Prcoess Monitor for monitoring threads of process

I have a requirement to develop a Process monitor module
that starts, stops and continually monitors certain processes (and
their threads) on an embedded QNX system.
The idea is that is that if a thread is detected to have exited or
hung/consumed CPU or deadloacked, this monitor would kill and restart the parent process and all
its threads.

However ,most threads are created to run in a blocking type
scenario, and there is no guarentee that the events they block on
would occur often enough to determine if the thread was in trouble or
merely legitimately blocked for a long time.
Any ideas on how to go about this requirement.

You should look at HAM (High Availablity Monitor). It will detect what you are describing if set up right.

Is it possible to detect even hung processes /cpu consuming processes via HAM?
I thought that HAM only finds out the death of a process…

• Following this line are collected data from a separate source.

DFT results

compound, symmetry, method, result
spinel CdIn2O4, "Fd-3m, No. 227", DFT (r2SCAN), shortest In–O distance 2.19 Å; shortest Cd–O distance 2.20 Å
Ag2Ga2SSe3, "C2, No. 5", DFT (r2SCAN), shortest Ga–S distance 2.31 Å; shortest Ga–Se distance 2.41 Å; shortest Ag–S distance 2.52 Å
F2O6S2Sn, "P21/c, No. 14", r2SCAN+rVV10, shortest S–O distance 1.43 Å; shortest S–F distance 1.57 Å; shortest Sn–O distance 2.31 Å
PdTa, "P4/nmm, No. 129", DFT (r2SCAN), shortest Ta–Pd distance 2.69 Å
AgAlSe4Sn, "I-4, No. 82", r2SCAN+rVV10, shortest Al–Se distance 2.40 Å; shortest Sn–Se distance 2.55 Å; shortest Ag–Se distance 2.64 Å
Bi3SeI7, P3m1, r2SCAN+rVV10, shortest Bi–Se distance 2.84 Å; shortest Bi–I distance 3.09 Å
Cu2F5, C2/c, DFT (r2SCAN), shortest Cu–F distance 1.86 Å
CaSb2F8, C2/m, r2SCAN+rVV10, shortest Sb–F distance 1.97 Å; shortest Ca–F distance 2.24 Å
NNbO2Sr, "Ima2, No. 46", DFT (r2SCAN), shortest Nb–N distance 1.84 Å; shortest Nb–O distance 1.95 Å; shortest Sr–O distance 2.57 Å
β-OsP4, P-1, DFT (r2SCAN), NN P–P separation 2.16 Å; shortest Os–P distance 2.33 Å
AgBS2, "I-42d, No. 122", DFT (r2SCAN), shortest B–S distance 1.95 Å; shortest Ag–S distance 2.55 Å
AlCa2O6Sb, "P21/c, No. 14", DFT (r2SCAN), shortest Al–O distance 1.92 Å; shortest Sb–O distance 1.98 Å; shortest Ca–O distance 2.34 Å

Simulation summary

* SrLaTi2O5N in Pc: HSEsol average volume per atom 12 Å³/atom
* Tl2Nb2O7 in Ima2: SCAN average volume per atom 14 Å³/atom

According to DFT-r2SCAN, Fe4AsP [Imma] (remark: not the ground state; without LO-TO splitting) has a highest zone-center phonon frequency of 397 cm⁻¹. According to DD-PBE0, PbSiO4 [P-421m, no. 113] (on the lattice of SnSiO4) has a theoretical band gap of 3.03 eV. According to DFT (LDA), cesium hydrogen sulfide (CsHS) [R3m, no. 160] has a volume of 27.9 Å³ per atom. At the DFT-r2SCAN level, NbNiPt [C2/c] (+4.5% biaxial strain in the (001) plane) shows a density of states within about 0.2 eV of the Fermi level of 0.691 states/eV per atom, an energy relative to the unstrained cell of 70.60 meV/atom and a mean in-plane stress, positive in tension of 15.69 GPa. According to DFT-HSE06, Al2In3Sb5 [Cm, no. 8] has a theoretical band gap of 1.01 eV. At the LMBJ level, chalcopyrite copper aluminum sulfide [I-42d, no. 122] (+3% biaxial strain in the (110) plane) shows a theoretical smallest direct gap of 2.224 eV. In the lab, unstrained CuAlS2 (chalcopyrite, I-42d) shows a band gap of 3.5 eV. According to DFT-r2SCAN, NiSc2Mg2 [I4/mmm, no. 139] (+1% biaxial strain in the (001) plane) has a density of states within about 0.2 eV of the Fermi level of 0.495 states/eV per atom, an energy relative to the unstrained cell of 1.103 meV/atom and a mean in-plane stress, positive in tension of 0.992 GPa. At the rVV10 level, ScCsS2 [P63/mmc, no. 194] (-4.5% uniaxial strain along [1-100]) shows an energy relative to the unstrained cell of 12.36 meV/atom and a uniaxial stress, positive in tension of -3.362 GPa. At the DFT-HSE06 level, SrCa2Zn [P4/mmm] (remark: without LO-TO splitting) shows a highest zone-center phonon frequency of 147 cm⁻¹. At the PBEsol+DMFT level, Zn2Fe [Cmcm, no. 63] shows a theoretical band gap of 0.00 eV. According to DFT-PBEsol, BaLi2SbP [I4mm, no. 107] has a bulk modulus of 40 GPa. According to DFT-PBEsol, Ga7PAs5Sb [R3m, no. 160] (remark: without LO-TO splitting) has a highest zone-center phonon frequency of 345 cm⁻¹.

HAM can be configured to require a heartbeat so detecting a hung process is relatively straightforward. As for high CPU utilization, I’m not sure of how to implement it but, QNX’s documentation says:

“Also, by studying the source code, it is possible to add the capability of detecting other conditions into the HAM (e.g. low memory, high CPU utilization, low disk space, etc.) to suit your HA application.” … mover.html

Hi.I have a low end system with 500 Mhz CPU and 256MB RAM.
There can be around 50 apps running on this system excluding drivers and other system utilities.
I need monitor all these 50 apps.Will it be a good idea to regsiter each of these 50 processes with HAM
without affecting performance of sytsem?
Apart from HAM, is there anything i can do in code for monitoring them?

Every process affects the performance of a system. The question you wish to have answered is whether it will affect the system so negatively that it will not work? The answer to this is simple. If you have sufficient resources left in the system such as cpu, memory then it will work. If you don’t have sufficient resources left, it will not work. You could get an idea you could look at the percentage of cpu being used by Idle and how much free memory is in the system. To know for sure you will have to test.

The alternative to using HAM is to write your own monitor. Will this use less resources than HAM? Possible but unlikely.

HAM only requires very few resources. Detecting process death is an event-based thing so it doesn’t consume CPU. Sending the heartbeats does consume very little CPU.

If a process consumes too much CPU, others will not be able to send their heartbeats and you can react. How - there is no easy answer. You would need to log CPU usage on a regular basis to find out who is using “too much” CPU - and you have to define how much that is. Probably using Adaptive Partitioning is a better approach for this type of problem.